As it happened – in other words because someone got the date of New Year all wrong – 2013 went out in spectacular fashion as far as we were concerned. We live upstairs in this house where there is a kitchen, sitting room, our bedroom and one bathroom while the spare bedrooms, another bathroom and my study are at ground floor level. 


Te same day as the photo above. Slapton Ley.
Upstairs as well as dormer windows, all the rooms have a Velux window and outside the hall is a small conservatory with a glass roof.  When it rains heavily the noise is quite incredible. Well, we didn’t have rain on New Year’s Eve: we had hail. It was like being in a drum. It was a little bit worrying as well. Would the Velux windows take the strain? We could easily imagine the hailstorm joining us in the sitting room and I have a sneaking suspicion that in a few books down the line someone else will share this experience. I should add that it if that happens it will be described properly unlike the bald statement that I have made.
Two years later, 2009, and we are on the north coast near where The Children's Hour was set. At the time Marcia was thinking about another book set there which revolved around a house being built by an architect but this was one of those dead ends of which there have been many. Most of the ideas associated with this one became incorporated in The Summer House.
So now it is time to put the holidays behind us and to get back down to earth. Marcia is working well at the moment and feeling quite good about the book she is writing – well, for most of the time since there are the usual wobblies when she is convinced that it is all rubbish, that it has no plot and are we really meant to love any of these people?

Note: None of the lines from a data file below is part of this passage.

DFT results

Task: estimate the r2SCAN, from the Fermi surface result for V₃Re₂Ge (P6₃/mmc).
Answer: mean plasma frequency 2.82 eV

Q: What does r2SCAN, with independent particles give for GdAgSb₂ (P4/nmm) (gap: HSE06, wavelength: 365, period: 100, width: 30, height: 150)?
A: The optical constant n of the film at a wavelength of 365 nm is 2.81 and the film k at 365 nm is 2.64.

Task: estimate the r²SCAN result for Cu5GeP (P4/mmm).
Answer: modulus of elasticity in shear 51 GPa and elastic modulus 137 GPa

Q: What does HSE give for orthorhombic LaScO₃ (Pnma)?
A: The theoretical band-gap energy is 5.86 eV.
Experiment gives it a band gap of 6.0 eV (onset of optical conductivity).

Q: What does perturbation theory (r2SCAN) give for HgZn2Se3 (Cc)?
A: The ε∞ used in AMSET is 7.9.

Q: What does r2SCAN+rVV10 give for TaMo₅ (C2/m)?
A: The bulk modulus K is 268 GPa.

Task: estimate the r2SCAN+rVV10 result for Cs₂Ag₂HfS₄ (C222).
Answer: total magnetic moment per atom 0.00 μ_B/atom

Task: estimate the r²SCAN result for Mg₂HgTe₃ (Imm2) (temperature: 300).
Answer: κL along the highest-κ direction at 300 K (r2SCAN, BTE) 2.19 W/(m·K), κL (avg., isotopically pure, 300 K, r2SCAN-BTE) 1.82 W/(m·K), four-phonon (4ph) share of scattering among the phonons responsible for heat transport at 300 K from the Peierls–Boltzmann equation in r2SCAN 27.2 %, Λ50 at 300 K (phonon BTE, r2SCAN) 83.8 nm, phononic thermal conductivity κph parallel to the crystallographic a axis at 300 K from the BTE at the r2SCAN level 1.56 W/(m·K) and r2SCAN lattice thermal conductivity κL in the b direction at 300 K from the phonon Boltzmann equation 2.19 W/(m·K)

Task: estimate the r2SCAN+rVV10 result for the high-pressure monoclinic NbS₃(203̄) surface.
Answer: surface energy σ 0.31 J m-2

Q: What does HSE give for CaTi₂SnO₆ (Pmc2₁)?
A: The theoretical minimum vertical gap between the valence and conduction bands is 2.70 eV and the theoretical fundamental gap including spin–orbit effects is 2.52 eV.

Q: What does r2SCAN+U give for K2CrO3 (C2/c) (remark: the magnetic order is undecided)?
A: The maximum on-site magnetic moment is 1.57 μB, the μ0M is 0.25 T and the min(E_non-FM) − EFM is 0.0 meV per magnetic atom.

Q: What does G0W0@r2SCAN give for Ti₂TaCo (Fm3̄m)?
A: The hot-electron lifetime at 2 eV (G0W0) is 4.6 fs, the mean free path for inelastic scattering of 2 eV electrons at the G0W0 level is 1.0 nm, the mean free path for inelastic scattering of 5 eV electrons at the G0W0 level is 0.4 nm, the quasihole lifetime at 2 eV from one-shot GW is 3.3 fs and the hot-hole inelastic mean free path λh at 2 eV from one-shot GW is 0.8 nm.

Task: estimate the r2SCAN+rVV10 result for Ca₂LaZn (I4/mmm).
Answer: total magnetic moment per atom 0.00 μ_B/atom

Q: What does r²SCAN give for YNi₃Si₂ (C2/m)?
A: The average volume per atom is 13.9 Å^3/atom.

Task: estimate the r2SCAN, from the optical spectrum result for antiperovskite Er₃InN.
Answer: free-carrier plasma frequency ωp 3.33 eV

Task: estimate the at 0 K, r2SCAN+rVV10 result for AgAlTe2 (I-42d).
Answer: maximum clamped Pockels coefficient r^S 4.31 pm/V, maximum clamped electro-optic figure of merit n³r 90.2 pm/V and maximum clamped electro-optic figure of merit n³r/ε (ε along the field) 9.58 pm/V

Task: estimate the r2SCAN+rVV10 result for Sc4MgIn3 (I4/mmm).
Answer: theoretical band-gap energy 0.00 eV

Q: What does HSE give for AgCdInS₃ (Cm)?
A: The theoretical minimum vertical gap between the valence and conduction bands is 1.26 eV.

Task: estimate the r²SCAN result for Nd₁₁Rh₄Cd₉ (Cmmm).
Answer: average volume per atom 25.8 Å^3/atom

Q: What does r2SCAN+U give for Ca₃Mg₂Fe(CO₃)₆ (P1̄)?
A: The thermal-conductivity-weighted median phonon mean free path Λ50 at 300 K (Boltzmann transport, r2SCAN with Hubbard U) is 19.4 nm and the r2SCAN+U BTE 4ph share of heat-carrying phonon scattering at T = 300 K is 14.6 %.

Task: estimate the r2SCAN+U result for SrCaNi(PO₄)₂ (P1̄).
Answer: maximum on-site magnetic moment 1.71 μB, μ0M 0.00 T and min(E_non-FM) − EFM -1 meV per magnetic atom

Q: What does r²SCAN give for the K₃Pt₄Pb₄(100) surface (I4̄3m)?
A: The surface energy σ is 0.54 J m-2.

Q: What does r²SCAN give for Mg₂CdO₃ (P3̄m1)?
A: The κL along the highest-κ direction at 300 K (r2SCAN, BTE) is 11.66 W/(m·K).

Task: estimate the r²SCAN result for Sc4SbS2 (C2/m).
Answer: average volume per atom 21.9 Å^3/atom

Q: What does AMSET without the carriers' screening of phonons (r2SCAN's bands fitted to HSE06's, with spin-orbit coupling) give for La₂ZnO₄ (Pnma)?
A: The relative contribution of polar optical phonons to electron scattering in the pure crystal at 900 K is 99 %, the ratio of the maximum n-type power factor along the best axis to the worst-axis power factor at the same carrier concentration (AMSET, 900 K) is 1.1, the AMSET-calculated best-axis power factor (PF) at 900 K, maximized over electron concentration is 1.5 μW/(cm K²), the σ (AMSET, ne = 10¹⁹ cm⁻³, T = 900 K) is 6 S/cm and the electron drift mobility μ computed using AMSET at a carrier density of 10¹⁹ cm⁻³ and 900 K is 4 cm²/(V s).

Task: estimate the r²SCAN result for Cu2CdSiSe3S (Cm).
Answer: calculated density 5.18 g/cm^3, energy relative to competing phases 7 meV/atom and atomisation energy per atom 3.52 eV atom⁻¹

Q: What does r²SCAN give for the Sc₃Al₂B₂(061) surface (Cmmm)?
A: The surface energy σ is 1.69 J m-2.

Q: What does r²SCAN give for NbPS (Immm)?
A: The electron-phonon resistivity at 300 K is 93.6 micro-ohm cm.

Task: estimate the r²SCAN result for BaAu₁₀Pb (Pmmm).
Answer: calculated density 14.82 g/cm^3, energy relative to competing phases 13 meV/atom, atomisation energy per atom 3.51 eV atom⁻¹ and DOS(EF) 0.33 per eV per atom

Q: What does r²SCAN give for MgAl₁₀O₁₆ (R3m)?
A: The phononic thermal conductivity κph parallel to the crystallographic a axis at 600 K from the BTE at the r2SCAN level is 11.80 W/(m·K), the r2SCAN lattice thermal conductivity κL in the b direction at 600 K from the phonon Boltzmann equation is 11.80 W/(m·K), the lattice contribution to the c-axis thermal conductivity at 600 K from Boltzmann transport theory at the r2SCAN level is 10.66 W/(m·K), the Λ50 at 600 K (phonon BTE, r2SCAN) is 38.2 nm, the κL (avg., isotopically pure, 600 K, r2SCAN-BTE) is 11.43 W/(m·K) and the four-phonon (4ph) share of scattering among the phonons responsible for heat transport at 600 K from the Peierls–Boltzmann equation in r2SCAN is 4.0 %.

Task: estimate the r²SCAN result for the La₃Ag₂Zn₂Si₄(112) surface (Immm).
Answer: WF 3.54 eV

Task: estimate the r2SCAN+rVV10 with independent particles and HSE06's gap, at long wavelengths result for Ge2SeS2 (Cc) (gap: HSE06, wavelength: 589, thickness: 500).
Answer: independent-particle refractive index in the long-wavelength limit 2.539 and long-wavelength birefringence in the independent-particle approximation 0.464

The Dartmouth – Start Bay book proceeds. There are still a few photographs needed but they will have to wait until the spring now by which time all the text will be written - it's very nearly finished. 
This time last year I took the opportunity to record this Blackcap which popped in for a spot of grub. Being a female, her cap is rusty brown. Well, there had to be at least one bird to celebrate the first blog of the year, didn't there?
Then there is this video project. I think I shall try and take three separate environments (the moor, the coast and the farmland between the two) and try to shoot three videos each month: one in each environment so we can follow the changing seasons. There is, of course, the real possibility that this project will die on its feet before it is complete.

Meanwhile, I would like to tell you about Marcia’s jeans: the navy blue velvet pair she has been known to wear at book signings (and so some of you may have met these jeans). She washed them the other day and hung them up to dry. We went out. There was a gale blowing and so despite the weakness of the sun (when it deigned to peer at us through the scudding clouds) there was every chance that the washing would be dry when we returned. Most of it was but the jeans had vanished. Gone. Poof!

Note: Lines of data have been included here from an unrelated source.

Compound, Space group, Case, Functional, Remark, Result
Y3O, "R-3c, rhombohedral", "Cl(O) defect, substitution level 1/8", r2SCAN, -, density of states within about 0.4 eV of the Fermi level 1.010 states/eV per atom
Sn2Ge3, "Cm, monoclinic", -, HISS, -, density of states within about 0.4 eV of the Fermi level 0.030 states/eV per atom
La4Pt3Ag, "Pmm2, orthorhombic", "Au(Ag) defect, substitution level 1/4", r2SCAN, -, density of states within about 0.4 eV of the Fermi level 0.765 states/eV per atom
eta2-AlCu, "C2/m, monoclinic", "Hg(Al) defect (next to 3 Al and 8 Cu), 10% Hg-doped", HSE06, -, density of states within about 0.4 eV of the Fermi level 0.188 states/eV per atom
PdNiAuIn, "Pmmm, orthorhombic", -, r2SCAN, -, density of states within about 0.4 eV of the Fermi level 0.413 states/eV per atom
NiAg8, I4/mmm, -, rMS-RPBEl, -, density of states within about 0.4 eV of the Fermi level 0.442 states/eV per atom
HfTa2Nb3C6, "P3m1, trigonal", "V(Ta)⁰ defect (site 2 of 2), 48-site supercell", HISS, -, density of states within about 0.4 eV of the Fermi level 0.235 states/eV per atom
TaIr4Al5, "P4/mmm, tetragonal", "Nb(Ta) defect, substitution level 1/4", r²SCAN+SOC, -, density of states within about 0.4 eV of the Fermi level 0.251 states/eV per atom
AuGa, "Pnma, orthorhombic", -, HSE06, doubtful: it relaxed to a cell whose proportions differ from the given one's by over 8%, density of states within about 0.4 eV of the Fermi level 0.217 states/eV per atom
Zr2Ta2MoC5, C2/m, -, optB88-vdW, -, density of states within about 0.4 eV of the Fermi level 0.294 states/eV per atom
Sc3Ir2Sn, P4/mmm, "neutral O interstitial, 24-atom cell", HSE06, -, density of states within about 0.4 eV of the Fermi level 0.276 states/eV per atom
Hf2Ta3Mo3C8, "P1, triclinic", "Ta(Hf)⁰ defect (site 1 of 2), 32-site supercell", r2SCAN, "doubtful: the cells may differ in a second way, such as a distortion that only some of them made, so their differences needn't come from the stated change", density of states within about 0.4 eV of the Fermi level 0.266 states/eV per atom
Zr2Ni4AlSb, "C2/m, monoclinic", -, PBEsol, -, density of states within about 0.4 eV of the Fermi level 0.560 states/eV per atom
Hf6InN, "R-3, rhombohedral", "In(Hf)⁰ defect, 32-site supercell", r2SCAN, -, density of states within about 0.4 eV of the Fermi level 0.720 states/eV per atom
Ni7Ru, "P-6m2, hexagonal", -, PBEsol, -, density of states within about 0.4 eV of the Fermi level 1.702 states/eV per atom; spin polarisation near the Fermi level -34.24 %; largest spin moment on one atom 0.713 μB; energy of mixing from Ru and Ni in the P63/mmc structure 60.80 meV/atom
Pd6InSb, P-6m2, "neutral N interstitial, 24-atom cell", r2SCAN, -, density of states within about 0.4 eV of the Fermi level 0.400 states/eV per atom
TiPt4S4Se6, "P3m1, trigonal", -, r2SCAN, -, density of states within about 0.4 eV of the Fermi level 0.193 states/eV per atom
TaNb2WCo12, "P3m1, trigonal", "Hf(Nb) defect (site 1 of 2), substitution level 1/6", BEEF-vdW, -, density of states within about 0.4 eV of the Fermi level 1.027 states/eV per atom
Ca4Cu3Al, Pmm2, -, HSE06, -, density of states within about 0.4 eV of the Fermi level 0.541 states/eV per atom
YIn7, "Fm-3m, cubic", "Tl(In) defect (next to 10 In and 2 Y), substitution level 1/28", LDA, -, density of states within about 0.4 eV of the Fermi level 0.486 states/eV per atom
MgScHfFe, "P4mm, tetragonal", "V(Mg)⁰ defect, 32-site supercell", HSE06, -, density of states within about 0.4 eV of the Fermi level 0.440 states/eV per atom; spin polarisation near the Fermi level 16.10 %; net spin moment of the cell 6.591 μB; largest spin moment on one atom 1.891 μB
CaMgCu, Pbcm, -, HSEsol, -, density of states within about 0.4 eV of the Fermi level 0.440 states/eV per atom
Si4Sn3Ge, "P-43m, cubic", "Ga(Si) defect, 25% Ga-doped", LAK, -, density of states within about 0.4 eV of the Fermi level 0.335 states/eV per atom
Zr4NiCu, "I422, tetragonal", "V(Ni)⁰ defect, 24-site supercell", PBEsol, -, density of states within about 0.4 eV of the Fermi level 1.153 states/eV per atom
Fe2Pt3Ni3, "Pmmm, orthorhombic", "Pt(Ni)⁰ defect (site 3 of 3), 32-site supercell", PBEsol, -, density of states within about 0.4 eV of the Fermi level 0.973 states/eV per atom; spin polarisation near the Fermi level -49.30 %; net spin moment of the cell 37.29 μB; largest spin moment on one atom 3.081 μB
MgLa2Pt3Sn4, "P-4m2, tetragonal", "Mg(Sn)⁰ defect (site 3 of 3), 30-site supercell", r2SCAN, -, density of states within about 0.4 eV of the Fermi level 0.427 states/eV per atom
CoCuO3, "R-3, rhombohedral", "V(Co)⁰ defect, 40-site supercell", LDA, -, density of states within about 0.4 eV of the Fermi level 0.854 states/eV per atom; spin polarisation near the Fermi level -3.70 %; net spin moment of the cell 2.45 μB; largest spin moment on one atom 0.494 μB
PdNiGe, P4/nmm, "Au substituting for Pd, 12.5% Au", PBEsol, -, density of states within about 0.4 eV of the Fermi level 0.310 states/eV per atom
WRuGe2, "Fm-3m, cubic", "W(Ge)⁰ defect, 32-site supercell", HISS, -, density of states within about 0.4 eV of the Fermi level 0.753 states/eV per atom
Zr5Ni4Al, P4/m, "Sc substituting for Zr (4-fold site), 1 in 15", PBEsol, -, density of states within about 0.4 eV of the Fermi level 0.789 states/eV per atom
La3ScPd12, P4/mmm, "neutral La interstitial, 32-atom cell", MGGAC, -, density of states within about 0.4 eV of the Fermi level 0.286 states/eV per atom
Hf2Nb2VC5, R3m, -, HSE06, -, density of states within about 0.4 eV of the Fermi level 0.260 states/eV per atom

Had the local jeans thief been on the prowl or had they been blown away on a gust of wind? Marcia popped round to see whether they were in our neighbour’s garden. There was nobody at home but also no sign of the jeans. Could they have blown beyond that garden into the railway cutting alongside? We walked up to the bridge and peered over the parapet. No jeans.

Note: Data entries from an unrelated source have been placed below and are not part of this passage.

Calculated properties

Ge3Si3N8 [P-6], C substituting for N (next to 3 Si), 6.25% C by DFT-PBEsol => net magnetic moment of the simulation cell (spin only) 0.999 Bohr magnetons, largest atomic spin magnetic moment 0.353 Bohr magnetons
SnSi3O8 [Immm], neutral Si vacancy (site 1 of 2), 48-atom cell by r2SCAN+D3(BJ) => net magnetic moment of the simulation cell (spin only) 3.926 Bohr magnetons, largest atomic spin magnetic moment 0.409 Bohr magnetons
WCr<sub>2</sub>P<sub>3</sub> [P-6m2], iron incorporated on the chromium sublattice, substituted fraction x = 1/8 by rVV10 (remark: doubtful) => net magnetic moment of the simulation cell (spin only) 2.061 Bohr magnetons
Na<sub>4</sub>HgP<sub>2</sub> [R-3m], germanium incorporated on the phosphorus sublattice, substituted fraction x = 1/8 by LAK => net magnetic moment of the simulation cell (spin only) 1 Bohr magnetons, largest atomic spin magnetic moment 0.265 Bohr magnetons
In<sub>5</sub>AlN<sub>6</sub> [P3m1], neutral indium vacancy (site 1 of 5), calculated in a cell of 36 atoms by r2SCAN+D3(BJ) => net magnetic moment of the simulation cell (spin only) 3 Bohr magnetons, largest atomic spin magnetic moment 0.674 Bohr magnetons
BaPbTi<sub>2</sub>O<sub>6</sub> [Imm2], iron incorporated on the titanium sublattice, 12.5% Fe doping by PBEsol+U => net magnetic moment of the simulation cell (spin only) 4 Bohr magnetons, largest atomic spin magnetic moment 3.498 Bohr magnetons
scheelite hafnium germanate, aluminum incorporated on the germanium sublattice, 25% Al doping by DFT-PBE => net magnetic moment of the simulation cell (spin only) 1 Bohr magnetons, largest atomic spin magnetic moment 0.104 Bohr magnetons
In<sub>2</sub>Ga<sub>2</sub>SSe<sub>3</sub> [P3m1], lead incorporated on the indium sublattice (site 1 of 2), 12.5% Pb doping by PBEsol+D3 (remark: doubtful: the moment doesn't fit the electron count, so bands are partly filled on this k-mesh) => net magnetic moment of the simulation cell (spin only) 0.685 Bohr magnetons, largest atomic spin magnetic moment 0.168 Bohr magnetons
Ta3NbO10 [Amm2], As substituting for O (site 3 of 6), 1 in 20 by DFT-PBE => net magnetic moment of the simulation cell (spin only) 1 Bohr magnetons, largest atomic spin magnetic moment 0.350 Bohr magnetons
TlI [I4/mmm], neutral I interstitial, under +1% of biaxial strain in the (001) plane, 32-atom cell by DFT-r2SCAN (remark: doubtful) => net magnetic moment of the simulation cell (spin only) 0.500 Bohr magnetons, largest atomic spin magnetic moment 0.133 Bohr magnetons
Ba3ZrHf2O9 [P4/mmm], neutral Hf vacancy, 30-atom cell by DFT-PBEsol => net magnetic moment of the simulation cell (spin only) 3.937 Bohr magnetons, largest atomic spin magnetic moment 0.482 Bohr magnetons
yttrium orthoaluminate (YAlO<sub>3</sub>) [R3], phosphorus incorporated on the oxygen sublattice (next to 2 Al), 8.33% P doping by DFT-PBE => net magnetic moment of the simulation cell (spin only) 1 Bohr magnetons, largest atomic spin magnetic moment 0.410 Bohr magnetons
BN, Si substituting for B in a sheet, 25% Si by DFT (LDA) => net magnetic moment of the simulation cell (spin only) 1 Bohr magnetons, largest atomic spin magnetic moment 0.765 Bohr magnetons
GST124 (GeSb<sub>2</sub>Te<sub>4</sub>), neutral antimony vacancy (site 2 of 2) in a sheet, calculated in a cell of 28 atoms by DFT-PBE (remark: doubtful: the moment doesn't fit the electron count, so bands are partly filled on this k-mesh) => net magnetic moment of the simulation cell (spin only) 0.774 Bohr magnetons, largest atomic spin magnetic moment 0.128 Bohr magnetons
Al<sub>2</sub>PSb [P-4m2], tin incorporated on the antimony sublattice, substituted fraction x = 1/8 by DFT-PBE (remark: doubtful) => net magnetic moment of the simulation cell (spin only) 0.245 Bohr magnetons, largest atomic spin magnetic moment 0.028 Bohr magnetons
KNa4Cl5 [C2/m], neutral Cl vacancy (site 1 of 3), 30-atom cell by DFT-r2SCAN => net magnetic moment of the simulation cell (spin only) 1 Bohr magnetons, largest atomic spin magnetic moment 0.018 Bohr magnetons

Suddenly on New Year’s Eve, just after dark, the front door opened and our neighbour called up. With her were Marcia’s jeans. They had been blown between some plants and the greenhouse and you couldn't see them until you went inside. Now they were home again and in perfect condition. What a nice way to end the old year.


Lily May is a Norfolk Terrier. Having had a Cairn I would like another terrier but they are not really Marcia's favourite dog (being addicted to Newfoundlands has something to do with it). However, I am now informed that should we consider another dog she would certainly look at choosing a Norfolk.